Something, it appears, has been lying down in one of our clusters of rudebekia,
but I can't think of what it might be.
Our irises also have this compressed state,
but in that location, it would be easy for something like a rabbit
or something similar to reach.
Hmmm, the mystery goes on.

This week, we were able to pick up a load of organic straw
for next year's garden.
We grow not only in raised beds and containers,
but in straw as well.
Construction will begin this fall on frames
in which to place the bales,
as this season, they collapsed fairly quickly.
Hopefully, the frames will extend their longevity.

One of the bales was shared with the chooks.
They enjoy scratching through it
to see if there are any seeds or bugs to savor.
It gives them something interesting to do,
which prevents boredom, 
which can lead to fussing and fighting.
Every few days, I rake it back up into a pile,
and it's like a new toy to them.
Life is better with chickens.

An orbital spider was spied on the canna stalks.
These good guys (and gals) help control the insect population,
and their webs are absolutely fascinating.
There is no shortage of bees in our garden beds.  

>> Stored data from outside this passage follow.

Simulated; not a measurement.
{"formula": "MgAl4", "space_group": "Immm", "property": "relaxed structure and formation energy", "method": {"name": "r²SCAN", "program": "dft", "known_error": "On alloys and other crystals with few anions or none in our tests, it missed measured formation enthalpies by 0.05 eV per atom and volumes by 1.5% on average. Its competing phases and elements may have used any of our builds. Put on one zero, their energies agreed within 0.13 meV per atom in nine of ten, but about one magnetic run in fifty ended in another state."}, "notes": ["A learned potential took the relaxation's first steps, and DFT finished it. No distortion of lower symmetry was looked for, except any that an order of spins or orbitals brings, so the crystal may be unstable against one.", "The hull is built from a list of measured and predicted phases of these elements, in the same method. Most of those were relaxed by a learned potential and then loosely by DFT, which in a few left the potential's cell as it was.", "The states at the Fermi level are averaged over about 0.1 eV.", "A label such as Al1 counts that element's sites, in the structure's order.", "The formation energy is relative to hcp Mg and fcc Al."], "values": {"formation_energy_eV_per_atom": 0.024, "energy_above_hull_meV_per_atom": 32, "cohesive_energy_eV_per_atom": 3.19, "band_gap_eV": 0.0, "states_at_fermi_level_per_eV_per_atom": 0.38, "unenhanced_sommerfeld_coefficient_mJ_per_K2_per_mol_of_atoms": 0.9, "density_g_per_cm3": 2.57, "volume_Å3_per_atom": 17.1, "magnetic_order": "none", "dimensions_of_bonding": 3, "is_polar": false, "nearest_neighbours_Å": {"Al–Al": 2.81, "Mg–Mg": 2.89}, "neighbours": {"Mg": "2 Mg at 2.89 Å and 10 Al (2 at 2.93 and 8 at 2.94 Å) [cuboctahedron]", "Al1": "11 Al at 2.81 to 2.89 Å and 1 Mg at 2.93 Å [cuboctahedron]", "Al2": "8 Al at 2.81 to 3.12 Å and 4 Mg at 2.94 Å [cuboctahedron]"}, "lowest_mixture_of_other_formulas": [{"formula": "MgAl2", "space_group": "P6_3/mmc", "share_of_atoms": 0.6, "formation_energy_eV_per_atom": -0.012, "structure_is_from": "the Materials Project"}, {"formula": "Al", "share_of_atoms": 0.4}], "energy_above_that_mixture_meV_per_atom": 32}, "structure": {"cell": {"a": 2.886, "b": 4.063, "c": 14.586}, "sites": [["Mg", "2a", 0, 0, 0], ["Al", "4i", 0, 0, 0.2008], ["Al", "4i", 0, 0, 0.3932]], "relaxed_in": "r²SCAN", "before_relaxation": {"source": "a calculated one from the Alexandria database", "space_group": "Immm", "cell": {"a": 2.851, "b": 4.137, "c": 14.906}, "sites": [["Mg", "2a", 0, 0, 0], ["Al", "4i", 0, 0, 0.2009], ["Al", "4i", 0, 0, 0.3932]]}}, "notes_on_the_results": {"notes": ["Another structure of this formula, one from Alexandria in space group I4/m, lies 2 meV per atom below the crystal, which counts as a tie, and has nearly the same volume.", "No moments survive from a start with parallel spins."]}, "run_times": {"relaxation_and_ground_state": ["The learned potential PET-MAD, first guess at the structure, which DFT may not use (5 atoms): 15 s on 4 vCPUs (AMD EPYC).", "r²SCAN single point, 4 runs (5 atoms): from 6 s (120 k-points, spin-polarised) to 10 s (1,200 k-points) on 4 vCPUs (AMD EPYC), summing to 32 s.", "r²SCAN relaxation (5 atoms, 480 k-points, 7 steps): 11 s on 4 vCPUs (AMD EPYC).", "r²SCAN relaxation (5 atoms, 1,200 k-points, 9 steps): 10 s on 16 vCPUs (AMD EPYC).", "r²SCAN single point with band energies (5 atoms, 560 k-points, bands at 420 k-points): 12 s on 4 vCPUs (AMD EPYC).", "Together these used 7.3 vCPU-minutes."]}}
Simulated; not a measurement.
{"formula": "MgTiAu2", "space_group": "Pmmm", "property": "plasma frequency and Fermi velocity", "method": {"name": "r²SCAN", "program": "The DFT code and BoltzTraP2 26.3.1", "known_error": "In our tests on 28 metals, its plasma frequencies missed the measured ones by 13% in the median and were mostly too high, most of all in the magnets Fe and FeSn, at 1.7 and 2.6 times the measured."}, "notes": ["BoltzTraP2 interpolated the bands from 660 irreducible k-points. The sums over the Fermi surface are at 300 K, without spin–orbit coupling. The plasma frequency is Drude's, unscreened. All electrons are taken to have one mean free path λ, which isn't calculated. Correlations that make electrons heavier are left out.", "These are the figures of the magnetic order that is given, and can change much with that order.", "The remaining notes are on the crystal's structure and ground state.", "r²SCAN can give a metal moments that are too large, or that the real one lacks, and can choose the wrong order."], "caution": "The crystal's structure or ground state is in some doubt; see the notes after the results.", "structure": {"cell": {"a": 3.1, "b": 6.357, "c": 6.989}, "sites": [["Mg", "2m", 0, 0.2345, 0], ["Ti", "2n", 0, 0.279, 0.5], ["Au", "2s", 0.5, 0, 0.2782], ["Au", "2t", 0.5, 0.5, 0.2302]], "relaxed_in": "r²SCAN", "starting_structure": "a calculated one from the Alexandria database"}, "values": {"plasma_frequency_eV": 5.12, "rms_fermi_velocity_1e5_m_per_s": 5.81, "resistivity_times_mean_free_path_1e-16_ohm_m2": 11.9, "lowest_plasma_frequency_eV": 4.11, "highest_plasma_frequency_eV": 5.72, "resistivity_times_mean_free_path_along_best_axis_1e-16_ohm_m2": 9.55, "resistivity_times_mean_free_path_along_worst_axis_1e-16_ohm_m2": 16.9, "spin_polarisation_of_current_percent": -24}, "ground_state": {"method": "r²SCAN", "program": "dft", "energy_above_hull_meV_per_atom": 22, "magnetic_order": "ferromagnetic", "kind_of_order_is_decided_in_this_method": false}, "notes_on_the_results": {"notes": ["The plasma frequency is 5.72 eV along a, 5.39 along b and 4.11 along c, with a root mean square of 5.12.", "The resistivity times λ is 9.55 × 10⁻¹⁶ Ω m² along a, 11.3 along b and 16.9 along c, with a harmonic mean of 11.9.", "The mean plasma frequency is 3.15 eV for the majority spin and 4.03 eV for the minority spin, which add in squares. In these sums the two spins have 0.30 and 0.21 states per eV and atom, with root-mean-square velocities of 4.65 and 7.16 × 10⁵ m/s. With one relaxation time, the current's spin polarisation is 24%, in favour of the minority spin.", "The remaining notes are on the crystal's structure and ground state.", "The crystal's relaxation began in space group P4/mmm with 4 atoms in the primitive cell, and didn't keep that symmetry.", "The magnetic order is undecided, since the lowest states are too close to rank with confidence."]}, "run_times": {"this_property": ["r²SCAN single point with band energies, 5 runs (8 atoms, 660 k-points, spin-polarised): from 13 s to 28 s (both of those: bands at 320 k-points) on 16 vCPUs (AMD EPYC), summing to 89 s.", "BoltzTraP2, band interpolation and Boltzmann transport, 3 runs (8 atoms, 12 bands): from 14 s (108 irreducible k-points) to 20 s (660 irreducible k-points) on 4 vCPUs (AMD EPYC), summing to 53 s.", "Together these used 27 vCPU-minutes."]}}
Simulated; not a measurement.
{"formula": "C16H12Br2F2S2", "space_group": "P-1", "property": "band gap", "method": {"name": "HSE06, without phonons or spin–orbit coupling, but for the values that name the coupling", "program": "dft", "known_error": ""}, "notes": ["Coordinates of k are in the reciprocal axes of the conventional cell."], "structure": {"cell": {"a": 6.839, "b": 9.651, "c": 12.692, "alpha": 71.04, "beta": 73.9, "gamma": 76.92}, "sites": [["C", "2i", 0.0093, 0.0645, 0.2128], ["C", "2i", 0.0356, 0.9233, 0.6764], ["C", "2i", 0.0697, 0.8158, 0.8682], ["C", "2i", 0.0808, 0.5073, 0.3265], ["C", "2i", 0.1419, 0.793, 0.6536], ["C", "2i", 0.1458, 0.9335, 0.1781], ["C", "2i", 0.1724, 0.6842, 0.8457], ["C", "2i", 0.207, 0.6691, 0.7362], ["C", "2i", 0.2245, 0.3786, 0.291], ["C", "2i", 0.295, 0.5246, 0.7098], ["C", "2i", 0.2755, 0.3739, 0.1781], ["C", "2i", 0.3052, 0.2558, 0.3699], ["C", "2i", 0.3849, 0.2477, 0.1484], ["C", "2i", 0.4081, 0.1276, 0.3412], ["C", "2i", 0.4441, 0.1187, 0.2296], ["C", "2i", 0.4681, 0.0265, 0.796], ["H", "2i", 0.0231, -0.0123, 0.3902], ["H", "2i", -0.0021, 0.4695, 0.4151], ["H", "2i", 0.0568, 0.8453, 0.1923], ["H", "2i", 0.1662, 0.5925, 0.3234], ["H", "2i", 0.2212, 0.5922, 0.914], ["H", "2i", 0.2144, 0.9651, 0.0868], ["H", "2i", 0.2185, 0.4686, 0.1146], ["H", "2i", 0.3578, 0.5395, 0.6186], ["H", "2i", 0.346, 0.0853, 0.7506], ["H", "2i", 0.4166, 0.4646, 0.7554], ["H", "2i", 0.4051, 0.013, 0.887], ["H", "2i", 0.4568, 0.0305, 0.406], ["S", "2i", 0.1074, 0.3956, 0.7598], ["S", "2i", 0.3473, 0.8421, 0.2566], ["Br", "2i", 0.2717, 0.2632, 0.5225], ["Br", "2i", 0.4471, 0.2555, 0.9906], ["F", "2i", 0.0394, 0.8279, 0.9749], ["F", "2i", 0.1737, 0.7833, 0.5459]], "relaxed_in": "r²SCAN+rVV10", "starting_structure": "a measured one from the Crystallography Open Database"}, "values": {"band_gap_eV": 3.96, "gap_type": "direct", "valence_top_at": "zone-boundary point k = (0, 0, 0.5)", "conduction_bottom_at": "zone-boundary point k = (0, 0, 0.5)", "least_direct_gap_eV": 3.96, "band_gap_with_spin_orbit_eV": 3.96}, "ground_state": {"method": "r²SCAN+rVV10", "program": "dft", "energy_above_hull_meV_per_atom": 193, "band_gap_eV": 3.16, "magnetic_order": "none"}, "notes_on_the_results": {"notes": ["Spin–orbit coupling doesn't change the gap in r²SCAN on this structure, and so is taken not to change HSE06's.", "The remaining notes are on the crystal's structure and ground state.", "Its volume ends 5% smaller than in the measured structure from which it began. The calculation leaves out thermal and zero-point expansion."]}, "run_times": {"this_property": ["HSE06 single point with band energies (68 atoms, 8 k-points, bands at 6 k-points): 39 s on 32 vCPUs (Intel Xeon).", "r²SCAN single point, 2 runs (68 atoms): 14 s (18 k-points) and 44 s (64 k-points) on 16 vCPUs (Intel Xeon).", "r²SCAN single point with band energies, 3 runs (68 atoms, 18 k-points): from 39 s (bands at 45 k-points) to 54 s (bands at 39 k-points) on 16 vCPUs (Intel Xeon), summing to 2.2 min.", "r²SCAN+SOC single point with band energies (68 atoms, 18 k-points, with a search for the band edges over many further k-points): 53 s on 16 vCPUs (Intel Xeon).", "Together these used 86 vCPU-minutes.", "Of these, the runs added for a study of the band edges with spin–orbit coupling (methods run: r²SCAN, r²SCAN+SOC) used 65 vCPU-minutes.", "A calculation may also rest on runs that weren't added for it."]}}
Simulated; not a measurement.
{"formula": "Cu2Br3F", "space_group": "C2/m", "property": "band gap", "method": {"name": "HSE06, without phonons or spin–orbit coupling", "program": "dft", "known_error": "In our tests on 44 magnetic insulators of 3d metals, HSE06 missed the measured gap, mostly an edge of absorption, by 0.7 eV on average, and was usually too wide."}, "notes": ["Whether the gap is direct is judged in the zone of the magnetic cell, which is twice as large as the crystal's primitive cell and folds its bands.", "The remaining notes are on the crystal's structure and ground state.", "Without a U, r²SCAN+rVV10 can turn an insulating oxide or halide with moments into a metal.", "r²SCAN+rVV10 can give a metal moments that are too large, or that the real one lacks, and can choose the wrong order."], "caution": "The crystal's structure or ground state is in some doubt; see the notes after the results.", "values": {"band_gap_eV": 1.09, "gap_type": "indirect", "least_direct_gap_eV": 1.77, "sizes_of_the_largest_moments_within_atomic_spheres_μB": {"Cu": 0.69, "Br": 0.17}}, "structure": {"cell": {"a": 18.654, "b": 3.38, "c": 12.143, "beta": 136.42}, "sites": [["Cu", "4i", 0.0959, 0, 0.3168], ["Cu", "4i", 0.3731, 0, 0.1358], ["Br", "4i", 0.1929, 0, 0.8109], ["Br", "4i", 0.3628, 0, 0.7683], ["Br", "4i", 0.419, 0, 0.5584], ["F", "4i", 0.079, 0, 0.8909]], "relaxed_in": "r²SCAN+rVV10", "starting_structure": "a calculated one from the Alexandria database"}, "ground_state": {"method": "r²SCAN+rVV10", "program": "dft", "energy_above_hull_meV_per_atom": 80, "band_gap_eV": 0.0, "magnetic_order": "antiferromagnetic", "kind_of_order_is_decided_in_this_method": false}, "notes_on_the_results": {"notes": ["The structure was relaxed as a metal's, since r²SCAN+rVV10 leaves it no gap.", "The remaining notes are on the crystal's structure and ground state.", "The magnetic order is undecided, since the lowest states are too close to rank with confidence."]}, "run_times": {"this_property": ["HSE06 single point with band energies, 2 runs (24 atoms, 36 k-points, spin-polarised): 73 s (bands at 5 k-points) and 2.1 min (bands at 9 k-points) on 32 vCPUs (Intel Xeon)."]}}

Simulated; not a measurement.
{"formula": "KAgSe", "space_group": "P6_3/mmc", "property": "orbital make-up of the electronic states", "method": {"name": "r²SCAN+rVV10, with Löwdin's projections of the states", "program": "our DFT code", "known_error": "In our tests on 61 crystals, our DFT code and VASP agreed within 0.05 eV on a centre and 1 point on a share nine times in ten, but another choice of orbitals often changes a share by 10 to 60% of itself, and typically moves a centre by 0.1 eV, or by 0.3 for an early metal's d and 0.7 for a metal's p."}, "notes": ["Our DFT code projects the states on free atoms' orbitals, made orthogonal by Löwdin's method, and our own script averages over energy, so counts and shares are approximate.", "A shell's centre is the mean energy of the middle 80% of its filled states, over all its element's atoms, and its marks are the means around their 10% and 90% points. Its count includes its share of the bonds, so a formally empty shell has one too.", "Energies are from the valence-band top, and states are counted down to −12 eV, or −17 for K 3p and Se 4p. A shell may have gaps between its marks, so its centre is a mean and needn't be a level. Weight in a distant band can pull a mark far out, and the centre too.", "The shares of the highest filled and the lowest empty state are means over any states that are degenerate with them. Those within 0.3 eV can differ, since a flatter band nearby can outweigh that state.", "These states are calculated without spin–orbit coupling, which would split Se 4p.", "The remaining notes are on the crystal's structure and ground state.", "r²SCAN+rVV10 puts Cu's and Ag's filled d levels too high, so such a compound's gap is typically 0.6 to 1.1 eV too narrow, and can close."], "caution": "Some of these results are doubtful; see the notes after them.", "values": {"filled_shells": {"K 3p": {"electrons_per_atom": 6.0, "centre_eV": -14.13, "lower_mark_eV": -14.2, "upper_mark_eV": -14.0}, "Ag 4d": {"electrons_per_atom": 9.8, "centre_eV": -4.13, "lower_mark_eV": -5.0, "upper_mark_eV": -2.6}, "Se 4p": {"electrons_per_atom": 5.1, "centre_eV": -2.51, "lower_mark_eV": -5.0, "upper_mark_eV": -1.1}}, "shares_within_0.3_eV_of_the_valence_band_top_percent": {"Se 4p": 70, "Ag 4d": 26, "the rest": 4}, "shares_within_0.3_eV_of_the_conduction_band_bottom_percent": {"Se 4p": 9, "Ag 4d": 4, "the rest": 88}, "shares_of_the_highest_filled_state_percent": {"Se 4p": 71, "Ag 4d": 26, "the rest": 3}, "shares_of_the_lowest_empty_state_percent": {"Ag 4d": 3, "the rest": 97}}, "structure": {"cell": {"a": 4.523, "c": 8.952}, "sites": [["K", "2a", 0, 0, 0], ["Ag", "2c", "1/3", "2/3", 0.25], ["Se", "2d", "1/3", "2/3", 0.75]], "relaxed_in": "r²SCAN+rVV10", "starting_structure": "a calculated one from the Alexandria database"}, "ground_state": {"method": "r²SCAN+rVV10", "program": "our DFT code", "energy_above_hull_meV_per_atom": 0, "magnetic_order": "none"}, "notes_on_the_results": {"notes": ["The highest energy at which K 3p holds most of the states is −14.03 eV, and the next band begins 0.95 eV above that.", "At the conduction-band bottom the band is so light that few k-points lie near it, so the shares within 0.3 eV of it may be off by 10 points.", "The rest of the states lies in shells that aren't named, such as most elements' outer s, or in no orbital, as between the atoms. At the conduction-band bottom it is so large that the named shells are a poor description. Most metals' empty p shells aren't projected on, so their neighbours' counts and shares take in part of that weight."]}, "run_times": {"this_property": ["Our DFT code, r²SCAN+rVV10 single point with density of states (6 atoms, 256 k-points, 1,372-point k-mesh for the density of states): 14 s on 16 vCPUs (Intel Xeon)."]}}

Even the compost pile is gettin' prettied up,
with the addition of morning glory flowers.
Everything wants to bloom
during these dog days of summer.

How are things going in your summer garden?


  1. "Life is better with chickens," AMEN sister! I'd have to add that happy chickens = happy garden.

    It's so nice to see all those busy pollinators at work. A joyful sight. Your garden looks really good. I found a couple of those mesh bags the other day and should do that with my winter squash. I was late planting watermelons, but now the vines are going crazy and covered with blooms. Hopefully, we'll get some before the season ends!

    1. Oh, I hope you get all the watermelon you and your hens can eat! Such a treat!
      Thanks for stopping by.

  2. I like your "chicken enrichment". I'm sure they do too. That's such a pretty pollinator bed, which seems to be doing a great job in keeping them around. Many wishes for plenty of watermelons and hubbard squash.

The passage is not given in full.